Take a guided tour of the city and learn about history of the square. An important city market was held here from the 11th century until 1928, when it was moved to the old St. John's prison on King Edward Street and later Victoria Centre. Hear tales of its gruesome history, including accounts of the public beatings that took place here and descriptions of the stench of open sewerage that once pervaded.
The majestic council house, identifiable by a pair of stone lions that guard it, is on the eastern side of the square. To the western end of the square is a large water feature with jet fountains. Peruse the high-end boutiques and cafés that line the sides of the square. On a sunny day, order a coffee to-go and join others out on the plaza.

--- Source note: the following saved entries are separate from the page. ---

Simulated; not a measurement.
{"formula": "C18H17N3O2", "space_group": "P-1", "property": "orbital make-up of the electronic states", "method": {"name": "r²SCAN+rVV10, with Löwdin's projections of the states", "program": "our DFT code", "known_error": "In our tests on 61 crystals, our DFT code and VASP agreed within 0.05 eV on a centre and 1 point on a share nine times in ten, but another choice of orbitals often changes a share by 10 to 60% of itself, and typically moves a centre by 0.1 eV, or by 0.3 for an early metal's d and 0.7 for a metal's p."}, "notes": ["Our DFT code projects the states on free atoms' orbitals, made orthogonal by Löwdin's method, and our own script averages over energy, so counts and shares are approximate.", "A shell's centre is the mean energy of the middle 80% of its filled states, over all its element's atoms, and its marks are the means around their 10% and 90% points. Its count includes its share of the bonds, so a formally empty shell has one too.", "What a shell has below the lowest energy that is counted, as in the 2s bands of N, O and F, is left out, so its count can be short.", "Energies are from the valence-band top, and states are counted down to −12 eV. A shell may have gaps between its marks, so its centre is a mean and needn't be a level. Weight in a distant band can pull a mark far out, and the centre too.", "The shares of the highest filled and the lowest empty state are means over any states that are degenerate with them. Those within 0.3 eV can differ, since a flatter band nearby can outweigh that state.", "The rest of the states lies in shells that aren't named, such as most elements' outer s, or in no orbital, as between the atoms.", "The remaining notes are on the crystal's structure and ground state.", "In a crystal of molecules, the gap in r²SCAN+rVV10 was typically 35 to 45% narrower than by G₀W₀ in our tests."], "structure": {"cell": {"a": 9.073, "b": 9.4, "c": 10.033, "alpha": 104.61, "beta": 94.28, "gamma": 112.78}, "sites": [["C", "2i", -0.0131, 0.35, 0.1862], ["C", "2i", 0.0714, 0.8996, 0.2466], ["C", "2i", 0.0659, 0.5158, 0.2894], ["C", "2i", 0.0908, 0.0518, 0.325], ["C", "2i", 0.1132, 0.6489, 0.2214], ["C", "2i", 0.142, 0.8143, 0.3039], ["C", "2i", 0.1758, 0.7712, 0.8179], ["C", "2i", 0.1803, 0.1171, 0.4615], ["C", "2i", 0.2228, 0.9335, 0.8961], ["C", "2i", 0.2417, 0.4571, 0.1485], ["C", "2i", 0.2358, 0.8853, 0.4401], ["C", "2i", 0.2829, 0.729, 0.7407], ["C", "2i", 0.2547, 0.0365, 0.5201], ["C", "2i", 0.3039, 0.5154, 0.027], ["C", "2i", 0.3551, 0.3991, 0.2156], ["C", "2i", 0.3728, 0.0507, 0.8951], ["C", "2i", 0.4338, 0.8477, 0.7408], ["C", "2i", 0.4786, 1.0087, 0.8171], ["H", "2i", 0.0005, 0.8447, 0.1403], ["H", "2i", 0.0358, 0.1188, 0.2833], ["H", "2i", 0.0453, 0.5413, 0.3961], ["H", "2i", 0.0595, 0.6128, 0.111], ["H", "2i", 0.1394, 0.9658, 0.9556], ["H", "2i", 0.2481, 0.6037, 0.6806], ["H", "2i", 0.2291, 0.565, 0.9819], ["H", "2i", 0.2934, 0.8203, 0.4824], ["H", "2i", 0.3036, 0.4148, 0.9439], ["H", "2i", 0.3248, 0.0918, 0.6261], ["H", "2i", 0.3157, 0.3727, 0.3102], ["H", "2i", 0.3502, 0.2885, 0.1431], ["H", "2i", 0.4082, 0.1756, 0.9558], ["H", "2i", 0.4283, 0.6086, 0.0635], ["H", "2i", 0.4045, 0.8987, 0.1838], ["H", "2i", 0.48, 0.492, 0.2434], ["H", "2i", 0.5163, 0.8148, 0.6803], ["O", "2i", 0.137, 0.3479, 0.4895], ["O", "2i", 0.2547, 0.3211, 0.6715], ["N", "2i", 0.0798, 0.3214, 0.1028], ["N", "2i", 0.192, 0.2721, 0.5464], ["N", "2i", 0.2306, 0.5883, 0.2626]], "relaxed_in": "r²SCAN+rVV10", "starting_structure": "a measured one from the Crystallography Open Database"}, "values": {"filled_shells": {"C 2p": {"electrons_per_atom": 2.8, "centre_eV": -4.65, "lower_mark_eV": -9.3, "upper_mark_eV": -1.1}, "H 1s": {"electrons_per_atom": 0.7, "centre_eV": -5.3, "lower_mark_eV": -9.7, "upper_mark_eV": -2.9}, "O 2p": {"electrons_per_atom": 4.4, "centre_eV": -3.64, "lower_mark_eV": -8.4, "upper_mark_eV": -1.4}, "N 2p": {"electrons_per_atom": 3.0, "centre_eV": -4.26, "lower_mark_eV": -8.9, "upper_mark_eV": -0.3}}, "shares_within_0.3_eV_of_the_valence_band_top_percent": {"N 2p": 49, "C 2p": 41, "H 1s": 2, "O 2p": 2, "the rest": 6}, "shares_within_0.3_eV_of_the_conduction_band_bottom_percent": {"O 2p": 40, "C 2p": 30, "N 2p": 27, "the rest": 3}, "shares_of_the_highest_filled_state_percent": {"N 2p": 48, "C 2p": 42, "O 2p": 2, "H 1s": 2, "the rest": 6}, "shares_of_the_lowest_empty_state_percent": {"O 2p": 40, "C 2p": 31, "N 2p": 26, "H 1s": 1, "the rest": 3}}, "ground_state": {"method": "r²SCAN+rVV10", "program": "our DFT code", "energy_above_hull_meV_per_atom": 288, "magnetic_order": "none"}, "notes_on_the_results": {"notes": ["The remaining notes are on the crystal's structure and ground state.", "Its volume ends 7% smaller than in the measured structure from which it began. The calculation leaves out thermal and zero-point expansion."]}, "run_times": {"this_property": ["Our DFT code, r²SCAN+rVV10 single point with density of states (80 atoms, 3×3×3 k-mesh, 294-point k-mesh for the density of states): 5.5 min on 16 vCPUs (Intel Xeon)."]}}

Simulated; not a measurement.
{"formula": "TiS2", "space_group": "R-3m", "property": "one free layer's structure and bands, and the energy to peel it off the crystal", "method": {"name": "r²SCAN+rVV10, with HSE06 for the gap that is marked so", "program": "dft", "known_error": "In our tests its exfoliation energies lay within the wide scatter of measurements for three crystals and 35% under the one measurement for a fourth, the gaps of 11 monolayers were on average a fifth narrower than tunnelling spectra give on a substrate (which itself narrows them), and the ionisation energies of three dichalcogenides were within 0.15 eV of the usual values on a substrate, so that with the narrow gaps their affinities came out 0.4 to 0.6 eV too large, while wide-gap BN's ionisation energy was 1.5 eV too small. Those tests were all without HSE06."}, "notes": ["The layer's values leave out spin–orbit coupling.", "The shortest contact between the crystal's layers is S–S.", "The layer was relaxed with about 14 Å of vacuum between its images, keeping its symmetry, and wasn't tested for distortions or unstable vibrations. Its cell is converged to about 0.3% by its stress, with any steps made between relaxations in fixed cells.", "The space group and the ground state are the bulk crystal's, as are the sizes of the errors in the later notes, though their warnings about the method hold for the layer too."], "caution": "Some of these results are doubtful; see the notes after them.", "values": {"exfoliation_energy_meV_per_Å2": 13.1, "exfoliation_energy_meV_per_atom": 44, "exfoliation_energy_from_a_better_stacking_meV_per_Å2": 21.1, "layer_band_gap_eV": 0.29, "layer_gap_is_direct": false, "layer_least_direct_gap_eV": 0.62, "layer_valence_top_at": "Γ", "layer_conduction_bottom_at": "M", "layer_band_gap_hse06_eV": 0.78, "layer_ionisation_energy_eV": 6.08, "layer_electron_affinity_eV": 5.79, "layer_magnetic_order": "none", "layer_thickness_between_outermost_nuclei_Å": 2.81, "layer_strain_when_freed_percent": 0.0, "layer_spacing_in_the_crystal_Å": 6.3, "shortest_contact_between_layers_Å": 3.49}, "structure": {"free_layer": {"layer_group_in_its_standard_setting": "p-3m1", "cell": {"a": 3.41, "b": 3.41, "gamma": 120.0}, "columns": ["element", "x", "y", "height_Å"], "atoms": [["Ti", 0.0, 0.0, 0.0], ["S", 0.6667, 0.3333, -1.406], ["S", 0.3333, 0.6667, 1.406]], "relaxed_in": "r²SCAN+rVV10"}, "bulk_crystal": {"cell": {"a": 3.41, "c": 18.91}, "sites": [["Ti", "3a", 0, 0, 0], ["S", "6c", 0, 0, 0.4076]], "relaxed_in": "r²SCAN+rVV10", "starting_structure": "a calculated one from the Materials Project"}}, "ground_state": {"method": "r²SCAN+rVV10", "program": "dft", "energy_above_hull_meV_per_atom": 27, "magnetic_order": "none"}, "notes_on_the_results": {"notes": ["By an estimate from runs of rigid layers, the crystal would gain 8.0 meV/Å² by sliding its layers to another stacking.", "Where the edges lie is less sure than the gap, since other valleys may come close.", "In HSE06, by the DFT code, at the same positions and without spin–orbit coupling, the layer's gap is 0.78 eV, indirect by 0.39 eV. The crystal's gap in HSE06 is 0.65 eV.", "The remaining notes are on the crystal's structure and ground state.", "The crystal's relaxation moved far from the starting structure.", "The crystal lies 27 meV per atom above another structure of this formula, one from the Materials Project in space group P-3m1.", "In r²SCAN+rVV10, a gap as narrow as this crystal's is often half the real one, or less."]}, "run_times": {"this_property": ["r²SCAN+rVV10 single point, 24 runs (3 atoms): from 3 s to 8 s (both of those: 486 k-points) on 4 vCPUs (AMD EPYC), summing to 2.3 min.", "r²SCAN+rVV10 relaxation in a fixed cell, 2 runs (3 atoms, 81 k-points, cell with vacuum): 9 s (3 steps) and 9 s (4 steps) on 4 vCPUs (AMD EPYC).", "r²SCAN+rVV10 single point with band energies, 2 runs (3 atoms, 81 k-points, cell with vacuum): 5 s (bands at 22 k-points) and 7 s (bands at 103 k-points) on 4 vCPUs (AMD EPYC).", "HSE06 single point with band energies, 2 runs (3 atoms): 12 s (256 k-points, bands at 1 k-point) and 23 s (144 k-points, bands at 2 k-points) on 16 vCPUs (AMD EPYC).", "HSE06 single point, 2 runs (3 atoms): 9 s (256 k-points) and 18 s (144 k-points) on 16 vCPUs (AMD EPYC).", "Together these used 28 vCPU-minutes."]}}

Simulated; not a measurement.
{"formula": "Dy3Cu4Sn4", "space_group": "Immm", "property": "optical response and colour of a metal", "method": {"name": "r²SCAN", "program": "our DFT code", "known_error": "In our tests on 21 metals, its reflectance near 633 nm missed the measured one by 4 percentage points in the median, but by 19 to 28 in copper, TiN and AuAl₂, and in an earlier test by 38 in VN."}, "notes": ["The spectrum is that of independent particles, without local fields or spin–orbit coupling. The free electrons' damping isn't calculated, but taken as 0.1 eV. The transitions between bands are smeared by 0.1 eV, and their lifetimes, which would smooth peaks and dips, are left out.", "A reflectance is a flat surface's at normal incidence, and the colour is that of its mirror reflection in daylight. They and ε are means over polarisations. The film is free-standing and has that mean ε, and the sunlight is AM1.5G. The sphere is far smaller than the wavelength, and a value for a range is a mean over photon energy. The dip is the lowest clear local minimum from 390 to 750 nm, and its place is only rough.", "r²SCAN puts the filled d bands of Cu too high, so any transitions from them begin too low, in a true metal by some tenths of an eV. The 4f electrons of Dy are held in the core, so every transition from or to them is missing.", "The lowest plasmon is taken as the first energy at which ε₁ rises through zero with an ε₂ under 2, or under 5 if that zero is sharp. The strongest peak of energy loss can lie far higher. Over 8 eV ε₁ often grazes zero, so the plasmon can be many eV wide, and another zero could have counted. Its energy hasn't been tested against measurement.", "The remaining notes are on the crystal's structure and ground state.", "Dy is calculated as trivalent, with its 4f electrons held in the core, so their moment and levels are left out. Its PAW file is pslibrary's, regenerated with an added f projector that was set by agreement with VASP.", "The ground state's values with spin–orbit coupling are our DFT code's without it, plus the changes that VASP finds in r²SCAN, since our DFT code can't add it with our PAW files that hold 4f electrons in the core."], "structure": {"cell": {"a": 4.441, "b": 6.912, "c": 14.623}, "sites": [["Dy", "2a", 0, 0, 0], ["Dy", "4j", 0.5, 0, 0.3682], ["Cu", "8l", 0, 0.3132, 0.3295], ["Sn", "4h", 0, 0.2026, 0.5], ["Sn", "4i", 0, 0, 0.2164]], "relaxed_in": "r²SCAN", "starting_structure": "a calculated one from the Materials Project"}, "values": {"unscreened_plasma_energy_of_free_electrons_eV": 3.17, "least_unscreened_plasma_energy_over_polarisations_eV": 2.51, "polarisation_of_plasmon_and_onset": "along a", "lowest_plasmon_eV": 14.3, "interband_onset_eV": null, "reflectance_percent": {"450 nm": 49, "550 nm": 48, "633 nm": 47, "650 nm": 49}, "permittivity_at_633_nm": {"ε1": 5.2, "ε2": 17}, "dip_in_reflectance": {"wavelength_nm": 610, "reflectance_percent": 45}, "interband_ε2": {"0.5 eV": 32, "0.75 eV": 23, "1 eV": 18, "1.25 eV": 17, "1.5 eV": 24, "2 eV": 16, "3 eV": 18, "5 eV": 8.8}, "colour_CIELAB": {"L*": 75, "a*": -1, "b*": -2, "C*": 2}, "sunlight_absorbed_by_an_opaque_piece_percent": 49, "daylight_through_a_10_nm_film_percent": 24, "width_of_hyperbolic_range_eV": 0.0, "absorption_of_a_small_sphere_in_water_um2_per_um3": {"400 to 700 nm": 12, "700 to 1350 nm": 4.9}, "mean_interband_ε2_from_800_to_2500_nm": 22}, "ground_state": {"method": "r²SCAN", "program": "our DFT code", "energy_above_hull_meV_per_atom": 0, "magnetic_order_without_4f_moments": "none"}, "notes_on_the_results": {"notes": ["The free electrons' plasma energy is 3.17 eV (3.8 along a, 3.0 along b and 2.5 along c). The plasmon is given for light polarised along a, where the crystal conducts best. That polarisation's ε₁ first rises through zero at 0.90 eV, but with an ε₂ of 20 that is too damped to count as a plasmon. The lowest zero that is sharp, or has little loss, is the plasmon at 14.30 eV.", "Up to 8 eV, the mean ε₂ of the transitions between bands has a local peak of 23 at 1.6 eV. For light polarised along a, the ε₂ of the transitions between bands is already over 1 at 0.3 eV, the lowest energy that is looked at, so no onset is given. A clear window, in which it stays under 1 just above the plasmon, is looked for only where the plasmon lies under 5 eV.", "At 633 nm, depending on the polarisation, it reflects 45% along a, 49% along b and 47% along c, a contrast of 4 points.", "The absorption of a small sphere of it in water has no strong, clear peak between 0.5 and 5 eV, but rises to 60 μm² per μm³ by 5 eV. The sphere's plasmon needs ε₁ near −3.5 and a small ε₂.", "From 2.96 eV to 3.97 eV, ε₁ is negative for one polarisation and positive for another, and that is the widest of several such stretches. But to count as hyperbolic it has to be larger in size than ε₂ in both, and no such range is 0.05 eV wide. Within that stretch it comes nearest at 3.24 eV, where ε is 2.8 + 16i along a, −3.3 + 19i along b and −0.02 + 16i along c."]}, "run_times": {"this_property": ["Our DFT code, r²SCAN single point with independent-particle optics (11 atoms, 320 k-points, 80 empty bands): 37 min on 4 vCPUs (AMD EPYC)."]}}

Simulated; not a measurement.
{"formula": "Dy2OsB6", "space_group": "Pbam", "property": "orbital make-up of the electronic states", "method": {"name": "r²SCAN, with Löwdin's projections of the states", "program": "our DFT code", "known_error": "In our tests on 61 crystals, our DFT code and VASP agreed within 0.05 eV on a centre and 1 point on a share nine times in ten, but another choice of orbitals often changes a share by 10 to 60% of itself, and typically moves a centre by 0.1 eV, or by 0.3 for an early metal's d and 0.7 for a metal's p."}, "notes": ["Our DFT code projects the states on free atoms' orbitals, made orthogonal by Löwdin's method, and our own script averages over energy, so counts and shares are approximate.", "A shell's centre is the mean energy of the middle 80% of its filled states, over all its element's atoms, and its marks are the means around their 10% and 90% points. Its count includes its share of the bonds, so a formally empty shell has one too.", "Energies are from the Fermi level, and states are counted down to −12 eV, or −17 for Dy 5d and B 2p. A shell may have gaps between its marks, so its centre is a mean and needn't be a level. Weight in a distant band can pull a mark far out, and the centre too.", "Densities of states are of both spins, and are converged to about 5%, except beside narrow peaks and in dips. Those at the Fermi level are averaged over about 0.1 eV, so beside a steep edge they take in its tail.", "The rest of the states lies in shells that aren't named, such as most elements' outer s, or in no orbital, as between the atoms. Most metals' empty p shells aren't projected on, so their neighbours' counts and shares take in part of that weight.", "The d shell of Dy is wide enough to take in part of the neighbours' states, so its weight in the filled states and at the Fermi level can be too high.", "These states are calculated without spin–orbit coupling, which would split Os 5d.", "The remaining notes are on the crystal's structure and ground state.", "Dy is calculated as trivalent, with its 4f electrons held in the core, so their moment and levels are left out. Its PAW file is pslibrary's, regenerated with an added f projector that was set by agreement with VASP.", "The ground state's values with spin–orbit coupling are our DFT code's without it, plus the changes that VASP finds in r²SCAN, since our DFT code can't add it with our PAW files that hold 4f electrons in the core."], "values": {"filled_shells": {"Dy 5d": {"electrons_per_atom": 2.1, "centre_eV": -4.22, "lower_mark_eV": -9.7, "upper_mark_eV": -1.3}, "Os 5d": {"electrons_per_atom": 6.7, "centre_eV": -3.63, "lower_mark_eV": -7.2, "upper_mark_eV": -1.6}, "B 2p": {"electrons_per_atom": 2.5, "centre_eV": -4.58, "lower_mark_eV": -9.3, "upper_mark_eV": -1.8}}, "states_at_the_fermi_level_per_eV_per_atom": 0.068, "mean_states_per_eV_per_atom_in_ranges_from_the_fermi_level": {"−1.5 to 0 eV": 0.17, "−0.3 to 0 eV": 0.064, "0 to 0.3 eV": 0.098, "0 to 1.5 eV": 0.21}, "shares_at_the_fermi_level_percent": {"Dy 5d": 49, "B 2p": 29, "Os 5d": 17, "the rest": 5}, "states_at_the_fermi_level_per_eV_per_atom_of_its_element": {"Dy 5d": 0.15, "Os 5d": 0.1, "B 2p": 0.029}}, "structure": {"cell": {"a": 9.142, "b": 11.507, "c": 3.653}, "sites": [["Dy", "4g", 0.0559, 0.1265, 0], ["Dy", "4g", 0.1778, 0.4137, 0], ["Os", "4g", 0.1374, 0.6785, 0], ["B", "4h", 0.0163, 0.2869, 0.5], ["B", "4h", 0.0536, 0.5673, 0.5], ["B", "4h", 0.1115, 0.969, 0.5], ["B", "4h", 0.1322, 0.8141, 0.5], ["B", "4h", 0.2097, 0.2328, 0.5], ["B", "4h", 0.2471, 0.58, 0.5]], "relaxed_in": "r²SCAN", "starting_structure": "a calculated one from the Materials Project"}, "ground_state": {"method": "r²SCAN", "program": "our DFT code", "energy_above_hull_meV_per_atom": 0, "magnetic_order_without_4f_moments": "none"}, "notes_on_the_results": {"notes": ["Within 1.5 eV of the Fermi level the density of states, per eV and atom and averaged over about 0.1 eV, is highest (0.36) at −1.40 eV. Within 1.5 eV of the Fermi level it is lowest (0.063) at −0.10 eV."]}, "run_times": {"this_property": ["Our DFT code, r²SCAN single point with density of states (36 atoms, 120 k-points, 864-point k-mesh for the density of states): 1.7 min on 16 vCPUs (AMD EPYC)."]}}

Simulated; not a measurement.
{"formula": "Na3Ir(NO2)6", "space_group": "R-3m", "property": "dielectric response", "method": {"name": "r²SCAN perturbation theory, at 0 K", "program": "dft", "known_error": "In our tests against measurements, in r²SCAN, electronic permittivities under 5, in transition metals' compounds, were typically 10% off (4 crystals), and static ones under 20 were 4% off (85, mostly measured at room temperature)."}, "notes": ["The indices and the reflectance, at normal incidence, hold well below the gap and above the vibrations, and the polarisability is by Clausius and Mossotti's relation. A single permittivity is a mean over directions, and the single index and the reflectance follow from the mean electronic permittivity. The principal indices are listed lowest first, and the birefringence is their spread.", "Tensors have x along a and y in the plane of a and b, and a Born tensor is that of the atom at its site's listed position, with a row for each direction of the field. An element's sites are numbered in the structure's order.", "The listed frequencies are harmonic, at Γ and transverse, with each degenerate set given once. Stability away from Γ wasn't calculated.", "The values leave out spin–orbit coupling.", "The remaining notes are on the crystal's structure and ground state.", "In our tests on compounds of Rh, Ir, Pd, Pt or Au with oxygen or a halogen, the gap in r²SCAN was typically 30 to 50% narrower than HSE06's, which may itself be too wide."], "caution": "Some of these results are doubtful; see the notes after them.", "values": {"static_permittivity": 5.1, "electronic_permittivity": 2.84, "ionic_permittivity": 2.26, "refractive_index": 1.68, "principal_refractive_indices": [1.643, 1.643, 1.764], "birefringence": 0.121, "reflectance_below_the_gap": 0.065, "electronic_polarisability_Å3_per_formula_unit": 24.3, "static_permittivity_tensor": [[5.22, 0, 0], [0, 5.22, 0], [0, 0, 4.87]], "electronic_permittivity_tensor": [[2.7, 0, 0], [0, 2.7, 0], [0, 0, 3.11]], "born_charges_e": [{"site": "Na1", "mean": 1.29, "tensor": [[1.46, 0, 0], [0, 1.46, 0], [0, 0, 0.96]]}, {"site": "Na2", "mean": 1.27, "tensor": [[1.17, 0, 0], [0, 1.17, 0], [0, 0, 1.47]]}, {"site": "Ir", "mean": 0.27, "tensor": [[0.52, 0, 0], [0, 0.52, 0], [0, 0, -0.23]]}, {"site": "N", "mean": 1.55, "tensor": [[1.57, -0.72, -0.23], [-0.72, 0.75, 0.13], [-0.16, 0.09, 2.34]]}, {"site": "O1", "mean": -1.1, "tensor": [[-0.77, 0.18, -0.09], [0.18, -0.56, 0.05], [-0.29, 0.17, -1.96]]}, {"site": "O2", "mean": -1.14, "tensor": [[-1.61, 0.69, 0.23], [0.69, -0.81, -0.13], [0.29, -0.17, -0.99]]}], "infrared_active_frequencies_cm-1": [78, 125, 147, 150, 165, 171, 223, 243, 273, 290, 380, 422, 675, 861, 864, 1357, 1360, 1450, 1460], "permittivity_that_each_adds": [0.0, 0.62, 0.36, 0.19, 0.3, 0.0, 0.12, 0.24, 0.12, 0.02, 0.03, 0.01, 0.01, 0.01, 0.02, 0.01, 0.09, 0.02, 0.1], "other_optical_frequencies_cm-1": [23, 67, 69, 130, 158, 168, 183, 184, 218, 261, 281, 299, 329, 335, 516, 566, 658, 855, 881, 1342, 1425, 1435, 1493], "highest_polar_longitudinal_frequency_cm-1": 1536}, "structure": {"cell": {"a": 7.945, "c": 14.698}, "sites": [["Na", "3a", 0, 0, 0], ["Na", "6c", 0, 0, 0.2327], ["Ir", "3b", 0, 0, 0.5], ["N", "18h", 0.1256, 0.8744, 0.5771], ["O", "18h", 0.1243, 0.8757, 0.6608], ["O", "18h", 0.1283, 0.8717, 0.1292]], "relaxed_in": "r²SCAN", "starting_structure": "a calculated one from the Materials Project"}, "ground_state": {"method": "r²SCAN", "program": "dft", "energy_above_hull_meV_per_atom": 72, "magnetic_order": "none"}, "notes_on_the_results": {"notes": ["Of the 2.26 that the ions add to the mean permittivity, 0.62 comes from the vibration at 125 cm⁻¹ (kinetic energy 74% Na and 18% O), 0.36 from that at 147 cm⁻¹ (71% O and 23% Na) and 0.30 from that at 165 cm⁻¹ (70% O and 20% Ir). The polar vibrations' mean frequency, weighted by what each adds and taken over inverse squares, is 163 cm⁻¹.", "The lowest optical vibration's kinetic energy is 84% O and 16% N, and the highest one's 64% N and 36% O.", "The lowest vibration at Γ, at 23 cm⁻¹, is too near zero to tell whether the crystal would distort.", "The structure's symmetry forbids piezoelectricity."]}, "run_times": {"this_property": ["r²SCAN DFPT Γ-point phonons, permittivity and Born charges with their ground state (22 atoms, 50 k-points, further k-points of its own for the field's response): 44 s on 16 vCPUs (AMD EPYC)."]}}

Listen to activists and performers at Speakers’ Corner, a replica of the famous site in London’s Hyde Park. The speakers stand near a statue of the late soccer coach Brian Clough, an outspoken former manager of Nottingham Forest football club. Just east of the plaza is the Nottingham Tourism Centre, which offers advice about events and activities during your stay.
Come between mid-November and early January to explore Nottingham Winter Wonderland. This seasonal event features an ice rink, as well as a festive market with stalls, bars, rides and a nativity scene. The Wheel of Nottingham Ferris Wheel is occasionally set-up here too.
Old Market Square marks the center of Nottingham. Ride the tram to its namesake stop on the plaza or a bus to the nearby Angel Row station. Visit surrounding attractions, such as the Nottingham Playhouse, Lace Market Theater and the Galleries of Justice.